While the war had been over for several months by that point, the future of the country was still very much undecided. Would the states be able to coexist as one people? Would the democratic experiment devolve into chaos and ruin? Could America coexist on the same continent as the Empire with whom they’d spent the last eight years fighting? 

In many ways, the Treaty set out to answer those questions and, in so doing, helped establish a clear path forward for the new nation. 

In addition to granting formal recognition of the United States as a sovereign, independent country, the agreement also expanded the US borders and paved the way for westward expansion while establishing clear boundaries with Britain. 

The treaty was also designed, however, to help bring peace to the people. 

During the war, there were many who remained loyal to England but wanted to stay in America once the fighting stopped. To help ease their transition, Congress agreed to recommend that the states treat them fairly and return any property that had been confiscated during the war. 

While that didn’t always happen, the fact that both parties agreed to make it a priority shows that our founding fathers valued moving forward more than exacting vengeance for any perceived wrongs from the past. 

That’s not always how such treaties work, however. 

After World War I, for example, the Treaty of Versailles was designed more to punish Germany than to provide a lasting peace, and the result was an even costlier war a few decades later. Had the American delegation pursued a similar path, it’s unlikely our nation would resemble what it is today. 

Learning from the past

While our nation is not currently at war, recent events have highlighted the fact that we now stand at a crossroads where people on both sides of the political aisle face a similar choice to that of our founding fathers some 237 years ago. 

Will we hold onto the pain and grudges of the past, or will we focus instead on forging a better path forward? 

As Christians, that should be an easy choice for us. Scripture is clear that God calls us to repent when we’ve been in the wrong (Matthew 5:23–24) and forgive when we’ve been wronged (Colossians 3:13). How we move forward from this election, regardless of whether or not you agree with the outcomes, will reverberate in our culture for years to come. 

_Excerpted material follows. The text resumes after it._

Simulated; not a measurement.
{"formula": "ScUCl6", "space_group": "C2/m", "property": "refractive index and optical absorption", "method": {"name": "r²SCAN+rVV10 by independent particles, moved to HSE06's gap, without excitons, local fields, phonons or spin–orbit coupling", "program": "dft", "known_error": "We have no test on magnets, and in our tests on 54 other crystals with direct gaps over 1.2 eV, it missed the refractive index measured below the gap by 3% on average."}, "notes": ["Spin–orbit coupling, which is left out, splits a partly filled f shell, and may change the gap and this spectrum markedly.", "The onsets share the error of HSE06's gap. We have no test on such magnets, and in our tests on four magnetic dioxides of actinides HSE06 missed the measured gap by 0.3 eV on average.", "The remaining notes are on the crystal's structure and ground state.", "A partly filled 5f shell has several states in r²SCAN, and a calculation can end in one that is up to 0.1 eV per atom above the lowest, with another gap and another ranking of the magnetic orders. In our tests against measurement, r²SCAN bound uranium's fluorides and chlorides too strongly, by 0.06 to 0.24 eV per atom, and most at its highest valences.", "The ground state's moments on uranium are the spins alone, without the orbital moments that spin–orbit coupling brings. The real moments on uranium, and their order, may be quite different, or they may vanish.", "r²SCAN puts the filled 5f levels of uranium too high and the empty ones too low, so the real gap may be much wider than r²SCAN's, as it was by 1.5 to 2 eV in our tests of three dioxides.", "With spin–orbit coupling a gap in r²SCAN+rVV10 is usually too narrow, so it needn't be nearer the real one than the gap without.", "r²SCAN+rVV10 can choose the wrong magnetic order, or give one to a crystal that really has none."], "values": {"refractive_index_at_long_wavelengths": 1.93, "electronic_permittivity": 3.71, "refractive_index_at_589_nm": 2.48, "refractive_index_at_589_nm_by_polarisation": {"at 3° from b": 1.91, "at 36° from c": 2.71, "at 19° from a": 2.78}, "birefringence_at_long_wavelengths": 0.184, "birefringence_at_589_nm": 0.87, "abbe_number": null, "onset_of_direct_absorption_at_1_per_μm_eV": 2.0, "onset_above_band_gap_eV": 0.0, "onset_of_direct_absorption_at_10_per_μm_eV": 2.1, "direct_absorption_at_589_nm_per_μm": 11, "efficiency_of_an_ideal_solar_cell_0.5_μm_thick_by_direct_absorption_percent": 17.7}, "structure": {"cell": {"a": 6.564, "b": 10.783, "c": 6.485, "beta": 106.06}, "sites": [["Sc", "2a", 0, 0, 0], ["U", "2d", 0, 0.5, 0.5], ["Cl", "4i", 0.2506, 0, 0.7745], ["Cl", "8j", 0.2185, 0.1618, 0.2366]], "relaxed_in": "r²SCAN+rVV10", "starting_structure": "a calculated one from the Alexandria database"}, "ground_state": {"method": "r²SCAN+rVV10", "program": "dft", "energy_above_hull_meV_per_atom": 89, "magnetic_order": "antiferromagnetic"}, "notes_on_the_results": {"notes": ["Every transition is moved up by 1.26 eV, which makes the least direct gap 2.00 eV, as in HSE06. That is also its band gap.", "The transition across r²SCAN+rVV10's least direct gap is weak: its Kane energy 2|p|²/m is 0.07 eV, as a mean over polarisations. That is summed over the 2 transitions within about 0.03 eV of the lowest. No transition at that point up to 3.0 eV higher has a mean Kane energy of 1 eV. But absorption is strong just above that gap, so the transition across the least direct gap doesn't describe the edge.", "The polarisations' onsets lie close together: their spread, from where one reaches 1 per μm to where all do, is 0.08 eV.", "Up to 9 eV, the mean ε₂, smoothed by 0.1 eV, has peaks of 2.5 at 2.2 eV, 0.80 at 4.1 eV, 4.3 at 6.2 eV and 4.1 at 8.5 eV.", "Light of 589 nm lies above the direct gap, so the index there is the real part of a complex one, which we haven't tested and which can change fast with the wavelength. The mean index doesn't rise from 656 nm to 486, where it is 2.19 and 1.58, so it has no Abbe number.", "Sunlight (AM1.5G) offers 14.5 mA/cm² above the band gap of 2.00 eV, of which a film 500 nm thick on a mirror, with no reflection at its front, absorbs 11.3. With only the radiative loss of a perfect absorber with that gap, a film's efficiency would be 17.7%. That is as uncertain as the absorption near the edge.", "The shift exceeds the gap that it corrects, so the strength of the absorption near the edge is uncertain. Where that absorption is strong, the index is uncertain too, even at long wavelengths. In a magnet one shift for all transitions is crude, and those within an ion's own shell, which colour many such crystals, are missing. Local fields would lower the index and the absorption most for light polarised perpendicular to its layers. In our tests on four layered semiconductors, that index less the one within the layers was 0.2 to 0.6 too high, so a large birefringence may be half the real one, and a small one many times too small or of the wrong sign. With uranium, spin–orbit coupling could lower the edge by anything from almost nothing to about 1.2 eV, and no value from this spectrum is corrected for that. If p, d or f levels of uranium form a band edge, spin–orbit coupling mixes them, which can brighten a weak or forbidden transition, though not one that parity forbids. r²SCAN+rVV10 misplaces the f levels of uranium, so the transitions from or to them are unreliable."]}, "run_times": {"this_property": ["HSE06 single point with band energies, 2 runs (16 atoms, 18 k-points, bands at 10 k-points, spin-polarised): 13 min each on 16 vCPUs (Intel Xeon).", "PBEsol+U single point, 2 runs (16 atoms, 8 k-points, spin-polarised): 15 to 70 s each on 4 vCPUs (Intel Xeon).", "PBEsol+U single point (16 atoms, 8 k-points, spin-polarised): 52 s on 16 vCPUs (Intel Xeon).", "PBEsol+U search for the lowest filling of the orbitals (16 atoms, 8 k-points, spin-polarised, light settings): 4.9 min on 4 vCPUs (Intel Xeon).", "r²SCAN+rVV10 single point with independent-particle optics, 2 runs (16 atoms, 100 k-points, spin-polarised): 16 min (1 k-point for the optics, 59 empty bands) and 43 min (113 empty bands, k·p interpolation between the k-points) on 16 vCPUs (Intel Xeon).", "Together these used 23 vCPU-hours."]}}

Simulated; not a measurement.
{"formula": "CsHgIrF6", "space_group": "P312", "property": "refractive index and optical absorption", "method": {"name": "r²SCAN by independent particles, moved to HSE06's gap, without excitons, local fields, phonons or spin–orbit coupling", "program": "dft", "known_error": "In our tests on 54 crystals with direct gaps over 1.2 eV, it missed the refractive index measured below the gap by 3% on average, while Abbe numbers were about a quarter too high, and absorption near the edge was often only half the measured."}, "notes": ["If p, d or f levels of Hg and Ir form a band edge, spin–orbit coupling mixes them, which can brighten a weak or forbidden transition, though not one that parity forbids, and can shrink the spread between polarisations.", "The onsets share the error of HSE06's gap. We have no test on such crystals, and in our tests on nine compounds of Pd, Pt or Ir without moments, none an oxide, fluoride or chloride, HSE06 missed the measured gap by 0.3 eV on average, either way.", "The remaining notes are on the crystal's structure and ground state.", "In our tests on compounds of Rh, Ir, Pd, Pt or Au with oxygen or a halogen, the gap in r²SCAN was typically 30 to 50% narrower than HSE06's, which may itself be too wide.", "With spin–orbit coupling a gap in r²SCAN is usually too narrow, so it needn't be nearer the real one than the gap without."], "caution": "Some of these results are doubtful; see the notes after them.", "structure": {"cell": {"a": 5.979, "c": 6.121}, "sites": [["Cs", "1a", 0, 0, 0], ["Hg", "1d", "1/3", "2/3", 0.5], ["Ir", "1f", "2/3", "1/3", 0.5], ["F", "6l", 0.3884, 0.0452, 0.6718]], "relaxed_in": "r²SCAN", "starting_structure": "a calculated one from the Alexandria database"}, "values": {"refractive_index_at_long_wavelengths": 1.72, "electronic_permittivity": 2.97, "refractive_index_at_589_nm": 1.99, "refractive_index_at_589_nm_by_polarisation": {"across c": 2.17, "along c": 1.55}, "birefringence_at_long_wavelengths": 0.278, "birefringence_at_589_nm": 0.618, "abbe_number": null, "onset_of_direct_absorption_at_1_per_μm_eV": 2.32, "onset_above_band_gap_eV": 0.09, "onset_of_direct_absorption_at_10_per_μm_eV": 2.54, "direct_absorption_at_589_nm_per_μm": 0, "efficiency_of_an_ideal_solar_cell_0.5_μm_thick_by_direct_absorption_percent": 13.2}, "ground_state": {"method": "r²SCAN", "program": "dft", "energy_above_hull_meV_per_atom": 55, "magnetic_order": "none"}, "notes_on_the_results": {"notes": ["Every transition is moved up by 1.10 eV, which makes the least direct gap 2.31 eV, as in HSE06. The band gap in HSE06 is 2.23 eV, and without phonons nothing is absorbed between the two.", "The transition across r²SCAN's least direct gap, at Γ, is weak: its Kane energy 2|p|²/m is 0.18 eV, as a mean over polarisations (0.28 across c and 0.00 along c). That is summed over the 2 transitions within about 0.03 eV of the lowest. No transition at that point up to 3.0 eV higher has a mean Kane energy of 1 eV.", "Some polarisation reaches 1 per μm at 2.31 eV, but from 3.24 to 4.37 eV none does, and only at 5.89 eV do they all. By axis, it is first reached at 2.31 eV across c and 5.89 eV along c. In between, the strongest absorption falls back to 0.00 per μm, at 3.36 eV.", "Up to 9 eV, the mean ε₂, smoothed by 0.1 eV, has peaks of 6.6 at 2.8 eV, 0.15 at 4.6 eV, 2.0 at 7.0 eV and 1.2 at 7.6 eV.", "The mean index rises by 0.5932 from 656 to 486 nm, for an Abbe number of 1.7, which doesn't count, since the crystal absorbs at or near those wavelengths.", "Sunlight (AM1.5G) offers 10.0 mA/cm² above the band gap of 2.23 eV, of which a film 500 nm thick on a mirror, with no reflection at its front, absorbs 7.5 by direct transitions. With only the radiative loss of a perfect absorber with that gap, a film's efficiency would be 13.2%.", "Spin–orbit coupling, which is left out, narrows the least direct gap by 0.40 eV, and may move the onsets by as much. The absorption at 589 nm could then be much stronger. A solar cell's efficiency could be far from this one.", "A weaker band lies below the main absorption, and the onset at 1 per μm may be either's."]}, "run_times": {"this_property": ["HSE06 single point (9 atoms, 96 k-points): 15 s on 16 vCPUs (Intel Xeon).", "r²SCAN single point with independent-particle optics (9 atoms, 5×5×5 k-mesh, 86 bands, k·p interpolation between the k-points): 63 s on 4 vCPUs (Intel Xeon).", "r²SCAN single point with independent-particle optics (9 atoms, 5×5×5 k-mesh, 1 k-point for the optics, 19 empty bands): 29 s on 4 vCPUs (Intel Xeon).", "Together these used 10 vCPU-minutes."]}}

The lost around us are watching and, in many cases, expecting us to make the wrong choice with regards to which path we will choose. The good news is that that expectation presents a unique and important opportunity if we will choose to take advantage of it. 

One of the ways in which I believe God is looking to redeem the current state of our culture is by making it easier than it’s been in a very long time for Christians to stand out for something good rather than something bad. When Judeo-Christian values were largely the norm, simply living in accordance with Christ’s teachings was easy to ignore. 

But that’s no longer the case. Now it really doesn’t take much to stand out if we simply choose to extend God’s love and grace to those around us. 

What we choose to do with that opportunity will go a long way toward defining the trajectory of the church in America and the eternal trajectory of the lost God brings across our path. 

So let go of the past and choose instead to focus your energy and passions on living for Christ in the days to come.

Making that choice may not be easy, but it is vital to showing our faith’s continued relevance and authenticity to a culture that has increasingly discounted both. 

Will you do your part today?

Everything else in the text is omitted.